Unisound, a Beijing based AI company focused on speech recognition, has decided to terminate its IPO process. Surprising for some, but predicted for people in the industry.
The company was valued at CNY8 billion – with an annual turnover of CNY 200 million, that means a Price to Sales ratio (P/S) of 40. That’s the valuation before IPO – how do you expect backers and investors to make money from this IPO?
A P/S of 20 would have been much healthier, giving both the team as well as investors room to grow.
Besides, the company was making a loss exceeding CNY 300 million a year, which means it runs a CNY 500 million annual cost structure.
That is scary – especially we know that AI companies ARE NOT ABLE TO productise their offerings very easily. A lot of customisation is needed for each customer deployment, meaning they can’t scale up their revenues without dramatically increasing costs.

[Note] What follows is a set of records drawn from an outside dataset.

# Predictions of a model fitted to DFT for real and hypothetical materials

Compound & Theory & Remark & Density [g/cm³] \\
\hline
melt-quenched amorphous nickel-titanium-zirconium-niobium (47 at.% Ni, 26 at.% Ti, 17 at.% Zr and 10 at.% Nb) & ML-r²SCAN & a learned potential made the glass & 7.22 \\
melt-quenched amorphous iron-chromium-silicon-boron (58 at.% Fe, 20 at.% Cr, 12 at.% Si and 10 at.% B) & ML-r²SCAN & a learned potential made the glass & 6.81 \\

Estimates, from a fitted model

# ML-estimated bandgap [eV]; ML-estimated linear thermal expansion coefficient [10⁻⁶ K⁻¹]; ML-estimated melting point [kelvin]
K2La2Sb1.2V0.8S9: 1.78, 19, 1097
Re₂BiO₉: 3.08, 17, 840
Cs₂TeBr₄Cl₂: 2.32, 41, 920
Cd₄GeS₆Co₀.₀₀₂Ti₀.₀₀₃: 2.51, 8.0, 1310
Li₂CsTeS₆: 2.23, 26, 714
ZnBe₂Sr₂Te₅: 2.08, 17, 1355
MnH₂: 2.95, 19, 1032
Cr₂O₃P₂ (I4̄c2, no. 120): 1.17, 7.9, 1526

According to ML-r²SCAN+rVV10, Cl₅RbU (C2/c, No. 15) has an electron effective mass m* of 17.5 mₑ. According to ML-r2SCAN meta-GGA, RbBaP₃O₉·3H₂O (P-1, No. 2) has an electron effective mass m* of 0.52 mₑ. At the ML-r2SCAN meta-GGA level, AsN₃Th₃ (P4₂/mnm, No. 136) shows an electron effective mass m* of 0.53 mₑ. At the ML-r2SCAN meta-GGA level, B4Ru2O11 (P1) shows an electron effective mass m* of 3.4 mₑ. According to ML-r²SCAN+rVV10, H₈Li₁₀O₆Zn (C2/c, No. 15) has an electron effective mass m* of 0.82 mₑ. At the ML-r²SCAN+rVV10 level, Cl₄KOTa (P-1, No. 2) shows an electron effective mass m* of 2.9 mₑ. According to ML-r2SCAN meta-GGA, CuO₃Pr (P2₁/c, No. 14) has an electron effective mass m* of 3.5 mₑ. At the ML-r²SCAN+rVV10 level, Ba₈H₁₃C₈N₃O₃ (P2₁/c, No. 14) shows an electron effective mass m* of 2.24 mₑ. At the ML-r²SCAN+rVV10 level, C6H10CuN2O6S (P-1) shows an electron effective mass m* of 23.3 mₑ. At the ML-r²SCAN+rVV10 level, BBa₂Br₁₇Zr₆ (I4/m, No. 87) shows an electron effective mass m* of 4.6 mₑ. At the ML-r²SCAN+rVV10 level, AuLaSe₂ (Pbcm, No. 57) shows an electron effective mass m* of 0.54 mₑ. At the ML-r²SCAN+rVV10 level, Ag3VSe4 (P-43m) shows an electron effective mass m* of 4.9 mₑ. At the ML-r2SCAN meta-GGA level, Bi₂Li₅Nb₃O₁₃Pb (P2₁, No. 4) shows an electron effective mass m* of 1.08 mₑ. According to ML-r²SCAN+U, RbTlCoO3 (Cmce) has an electron effective mass m* of 0.47 mₑ. At the ML-r2SCAN meta-GGA level, B₇Fe₆LiO₁₇ (Cc, No. 9) shows an electron effective mass m* of 6.0 mₑ. According to ML-r2SCAN meta-GGA, Cu₂MoO₈W (Pbcn, No. 60) has an electron effective mass m* of 5.0 mₑ.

C11H14Ag2I3NS2 (P-1) was studied in ML-r2SCAN, where its electron band mass equals 4.6 m_0.
Within ML-r2SCAN, RbBaNbO4 (Pnma) is found to have an electron band mass of 0.66 m_0.
RbLiZnCl4 (P4122) was studied in ML-r2SCAN+rVV10, where its electron band mass equals 0.49 m_0.
Within ML-r2SCAN+U, LaGeFeO5 (Pbam) is found to have an electron band mass of 10.3 m_0.
CaAgSF (Pcca) was studied in ML-r2SCAN+rVV10, where its electron band mass equals 0.44 m_0.
Sr2RhTaO6 (Fm-3m) was studied in ML-r2SCAN, where its electron band mass equals 0.47 m_0.
Within ML-r2SCAN+rVV10, RuTe7S4O28 (P1) is found to have an electron band mass of 12.5 m_0.
SrGeN2 (C2/c) was studied in ML-r2SCAN, where its electron band mass equals 0.32 m_0.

| compound | space group | case | functional | remark | result |
|---|---|---|---|---|---|
| rhombohedral Bi (bismuth) | R3̄m | isolated Mn solute atom | ML-r²SCAN+rVV10 | - | enthalpy of solution from the pure element 1.04 eV |
| film of Ga(010) on Sr-terminated cubic perovskite-type SrVO₃(001) | - | - | ML-r²SCAN+rVV10 | this method failed a lab check | work of separation 0.87 J m-2 |
| cubic Mo₂Ta | Fd3̄m | (100) facet | ML-r²SCAN+rVV10 | - | E_vac − E_F 4.03 eV |
| C10H17Cl3CuN4O | P-1 | - | ML-r²SCAN+rVV10 | - | rigidity modulus 6.3 GPa |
# Values estimated by a neural network for real and hypothetical materials (not calculations)

1. LiCuO (I4/mmm), F on O's site: ML-r²SCAN with HSE06 band edges (remark: further charges may be stable) acceptor ionization energy (0/−) 1.52 eV
2. (001) AuTiTe₄ surface (P2₁/m): ML-r²SCAN+rVV10 E_vac − EF 5.00 eV
3. (101̄3) Sr₅Ga₂Al₃Sn surface (P6̄m2): ML-RPBE OH adsorption energy using the revised PBE functional of Hammer, Hansen and Nørskov -1.79 eV
4. Pt4GaGe (P4/mmm): ML-DFT-HSE06 estimated bandgap energy 0.00 eV
5. La-doped Al at 700 K: ML-DFT-r2SCAN ΔG_seg at grain boundaries -1.80 eV
6. VFeO (Pnma): ML-DFT-PBEsol modulus of rigidity (G) 110 GPa
7. β-(InₓGa₁₋ₓ)₂O₃ (x = 0.25)/β-Al₀.₂₅In₀.₅Ga₁.₂₅O₃ heterojunction grown on β-Al₀.₅In₀.₅GaO₃(001): an ML model of a dielectric-dependent hybrid + SOC (remark: this method failed a lab check) VBM of β-In₀.₅Ga₁.₅O₃ relative to β-Al₀.₂₅In₀.₅Ga₁.₂₅O₃ -0.07 eV
8. a-Fe₆₉Zr₈Si₁₇B₆ (at.%): ML-DFT-r2SCAN (remark: a learned potential made the glass) density ρ 6.89 g/cm3
9. NaInP₂S₇ (C2): ML-DFT-r2SCAN electron band mass 1.48 mₑ
10. copper aluminum disulfide (CuAlS₂) (I4̄2d), (102) facet, from the bulk band edges: ML-DFT-HSE06 IP 6.33 eV
11. thallium metaborate (TlBO₂) (P1̄), 300 K: ML-DFT-r2SCAN lattice thermal conductivity κ_pure of isotopically pure material 0.89 W/(m K)
12. non-crystalline TeO₂–SiO₂–ZrO₂ (59 mol% TeO₂, 34 mol% SiO₂, 7 mol% ZrO₂): ML-r²SCAN+rVV10 (remark: a learned potential made the glass) elastic modulus (E) 52.7 GPa
13. non-crystalline SnO₂–Ga₂O₃–B₂O₃ (64.9 mol% SnO₂, 23 mol% Ga₂O₃, 12.2 mol% B₂O₃): ML-r²SCAN+rVV10 (remark: a learned potential made the glass) density ρ 5.60 g/cm3
14. CaGaTaO₅ (C2/c), Ta–Ga exchange defect, charge: 0: ML-DFT-r2SCAN E_f (close antisite pair) 1.65 eV
15. β-Al1.25Ga0.75O3/β-Al1.5In0.25Ga0.25O3 on β-AlIn0.5Ga0.5O3(001): an ML model of a dielectric-dependent hybrid + SOC (remark: this method failed a lab check) VBM of β-Al₁.₂₅Ga₀.₇₅O₃ relative to β-Al₁.₅In₀.₂₅Ga₀.₂₅O₃ 0.12 eV
16. Ba₅Sc₂Bi₅B₃Se₂₀ (Imm2): ML-r²SCAN+rVV10 (remark: without LO-TO splitting) highest-frequency Γ mode without LO–TO splitting 814 cm^-1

Output of a DFT surrogate.

[ML-r²SCAN] C14H15N3OS in P21: r2SCAN high-frequency relative permittivity = 2.98
[ML-RPBE] (110)-oriented Al2MnPdSc surface in P4_2/mnm, no. 136: adsorption energy of COOH calculated with the RPBE functional = -1.53 eV
[ML-TASK] Cs3Hf2N9Zr4 in C2/c, no. 15: estimated VBM–CBM gap = 2.10 eV
[ML-r²SCAN] LiSi23O48 in P3m1: incompressibility = 57 GPa
[ML-r²SCAN] V2CrB2 in P4/mbm: shear modulus = 235 GPa
[ML-r2SCAN+rVV10] AlAs24Ga2In21 in R3, no. 146: shear modulus = 29.1 GPa
[ML-r2SCAN with HSE06 band edges] Ti5Sn3 on Si(001) (remark: this method failed a lab check): barrier height ΦBn = 0.34 eV
[ML-r²SCAN] CsRb3Ta9Nb3O32 in P21/m: r2SCAN high-frequency relative permittivity = 4.07
[ML-r²SCAN] Ag4AsCa2Sb3 in P-6m2, no. 187: plasma energy = 3.06 eV
[ML-r²SCAN] Hf3Cr electrode on a-ZrO2, with 4.5 interfacial O atoms per nm² (remark: a learned potential made the glass): ideal work of separation with unrelaxed surfaces = 3.97 J m-2
[ML-r²SCAN] Zr-doped Al at 650 K: grain boundary segregation free energy = -0.43 eV
[ML-rev-vdW-DF2] Cs19H12S5Y in P-3m1, no. 164: estimated VBM–CBM gap = 2.21 eV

* (100)-oriented Y3Sn2Si4 surface (P21/c): ML-r2SCAN meta-GGA workfunction 4.35 eV
* Tl2NaYI6 (Pbcn): ML-r2SCAN meta-GGA estimated bandgap 3.33 eV
* (100)-oriented Ba2SmInSe5 surface (Cmc21): ML-r2SCAN+rVV10 (remark: 4f levels left out) E_vac − E_VBM 5.02 eV
* melt-quenched amorphous Ge0.21Sb0.35S0.44: ML-r2SCAN+D3 (remark: a learned potential made the glass) energy of formation -0.12 eV/atom
* Na3SF (Pm-3m), carriers: electrons: ML-HSE06 with spin-orbit coupling where it matters me* 0.34 m_0
* CuZn (110)/ZrO2 (100) (polar orthorhombic hafnia structure) interface: ML-r2SCAN+rVV10 with HSE06 band edges Schottky barrier height for electrons 1.30 eV
* ZrVGaC (P63mc): ML-r2SCAN meta-GGA heat of formation -0.68 eV/atom
* BaB2O4 (C2/m): ML-r2SCAN+rVV10 bulk modulus K 68 GPa
* H3C3N (P21): ML-r2SCAN+rVV10 rigidity modulus 5.2 GPa
* Mn3CrO12 (P-1), (001) surface: ML-r2SCAN+U+rVV10 surface energy 0.16 J m⁻²
* largely disordered Si3Al on amorphous Al2O3: ML-r2SCAN meta-GGA (remark: a learned potential made the glass; this method failed a lab check) metal gate effective work function 3.77 eV
* Sb (0001)/ZrO2 (100) (polar orthorhombic hafnia structure) interface: ML-r2SCAN+rVV10 (remark: this method failed a lab check) separation work 0.38 J m⁻²
* Gd3MnAl15Cr8 (P3): ML-r2SCAN meta-GGA rigidity modulus 69 GPa
* Ta2Se–1L-Bi2Te3 interface: ML-r2SCAN+rVV10 with HSE06 band edges (remark: this method failed a lab check) Schottky barrier height for electrons -0.73 eV
* LaW3O8 (P-1): ML-r2SCAN+U me* 3.6 m_0
* Lu2CoGe2 (C2/m): ML-r2SCAN meta-GGA bulk modulus K 102 GPa
* PaSb2 (R32): ML-PBEsol + SOC electron-phonon resistivity at 300 K 83 uOhm cm
* melt-quenched amorphous Si0.45Ta0.29P0.26O2.27: ML-r2SCAN+rVV10 (remark: a learned potential made the glass) formation energy E_f -2.78 eV/atom
* NbVCSe2 (P3m1): ML-r2SCAN+rVV10 bulk modulus K 70 GPa
* Be2GaPN4 (P1): ML-HSE06 hybrid DFT ε∞ 4.39
* Sr2InRuO6 (P1): ML-HSE06 hybrid DFT estimated bandgap 2.39 eV
* CdS0.4375Se0.5625/In0.25Al0.75As0.1875Sb0.8125 on GaP(001): ML-HSE06 + SOC (remark: this method failed a lab check) electron barrier from CdS0.4375Se0.5625 into In0.25Al0.75As0.1875Sb0.8125 0.44 eV
* Ta3Y on a-HfSiO4: ML-r2SCAN meta-GGA (remark: a learned potential made the glass) unrelaxed W_sep 2.44 J m⁻²
* melt-quenched amorphous Sn0.24Te0.64S0.12: ML-r2SCAN+rVV10 (remark: a learned potential made the glass) formation energy E_f -0.04 eV/atom
* MnAu2S4 (C2/m): ML-r2SCAN meta-GGA estimated bandgap 0.00 eV
* Cs3CaAs2FeO8 (P-4): ML-HSE06 hybrid DFT estimated bandgap 3.93 eV
* δ-NbN (100)/ScS (100) interface: ML-r2SCAN+rVV10 (remark: this method failed a lab check) ideal work of separation (W_sep) 1.29 J m⁻²
* (112)-oriented Ta6Ti3Te2S3 surface (P21/m): ML-r2SCAN+rVV10 workfunction 3.73 eV
* Zn0.0625Mg0.9375S0.75Se0.25/In0.25Al0.75As on Ge(001): ML-HSE06 + SOC (remark: this method failed a lab check) hole barrier from Zn0.0625Mg0.9375S0.75Se0.25 into In0.25Al0.75As -1.99 eV
* ZrN on GaN(10-10): ML-r2SCAN with HSE06 band edges (remark: this method failed a lab check) Schottky barrier height for electrons 0.53 eV
* BiCuSnS4 (Imma): ML-r2SCAN, quasi-harmonic to first order direction-averaged linear expansion coefficient αL(300 K) computed with the r2SCAN functional 12.7 ×10⁻⁶ K⁻¹
* Ag2ZnTiS4 (P21), missing Ag atom (v_{Ag}): ML-r2SCAN with HSE06 band edges (remark: further charges may be stable) (+1/0) donor level above the valence band 0.08 eV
{"compound": "NaMnMoO₅", "space_group": "Cm", "method": "ML-r2SCAN+U", "remark": "without LO-TO splitting", "highest zone-center phonon frequency [cm⁻¹]": 926}
{"compound": "Mg₁₄MnCrO₁₆", "space_group": "P4/mmm", "method": "ML-r2SCAN+U", "remark": "without LO-TO splitting", "highest zone-center phonon frequency [cm⁻¹]": 636}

Estimates, from a fitted model

# ML-estimated ionization energy [eV]; ML-estimated mean atomic volume [Å³]; ML-estimated bandgap [eV]
Dy$_{0.02}$Lu$_{0.98}$N 4.0 13.48 1.7
P-6m2 AlSe 5.9 24.4 2.3
I$_{2}$SnY$_{2}$ 4.6 35.3 0.48
Li3PrSb2 4.3 22.2 0.53
Li$_{6}$Pd$_{2}$S$_{4}$Te$_{3}$ 5.0 19.93 1.0
Au$_{4}$In$_{4}$S$_{9}$ 6.3 22.9 1.8
Fe$_{8}$Nd$_{6}$O$_{21}$ 6.2 12.03 1.9
CH5N2GeBr3 6.5 16.69 3.0
NiO$_{3}$P 7.6 10.91 4.1
Ca$_{0.98}$La$_{0.02}$RuO$_{3}$ 5.3 11.34 0.51
Cl$_{3}$H$_{5}$N$_{2}$SnSr 6.4 16.26 3.6
SeH$_{6}$OCsBr$_{0.12}$Cl$_{2.88}$ 6.8 18.33 4.6
selenium dichloride 7.3 28.8 2.7
InH$_{5}$CI$_{3}$N$_{2}$ 5.7 20.5 2.1
Cl$_{6}$PtTe$_{2}$ 6.7 27.3 1.7
Br$_{3}$CaH$_{5}$N$_{2}$Pb 6.3 17.79 3.3
SSeSn$_{2}$ 4.9 25.4 1.0
Ba$_{5}$O$_{15}$Ti$_{2}$Zr$_{3}$ 6.4 13.91 3.4
CsK$_{2}$P (Fm$\bar{3}$m, cubic) 1.8 34.4 1.2
ZrS$_{0.15}$Se$_{1.85}$ 6.2 24.8 1.1
SnS3Br 6.5 26.4 2.1
Zn$_{0.63}$Sn$_{1.37}$N$_{2}$ 5.5 13.43 1.4
Cu$_{1.69}$Li$_{0.31}$SnS$_{3}$ 5.5 20.1 1.1
AsNiS$_{3}$ 6.2 18.82 1.3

The company ran into its current debacle because initially everyone, including the founders and investors, placed too much hope on it – resulting in a valuation that was too high to be justified by business performance, even in the current capital environment of abundant liquidity.
What should AI companies have done, or do now? Well, instead of continuously investing in more and larger client projects, one approach might be to use their high valuation to acquire more traditional businesses serving the same market.
You can’t expect those businesses to modernise themselves more efficiently to unlock their value – an acquisition will force them to do that. It is also easier than building up organically for AI companies.
Just like what internet companies and D2C brands have been doing – scale, acquire, and unlock value.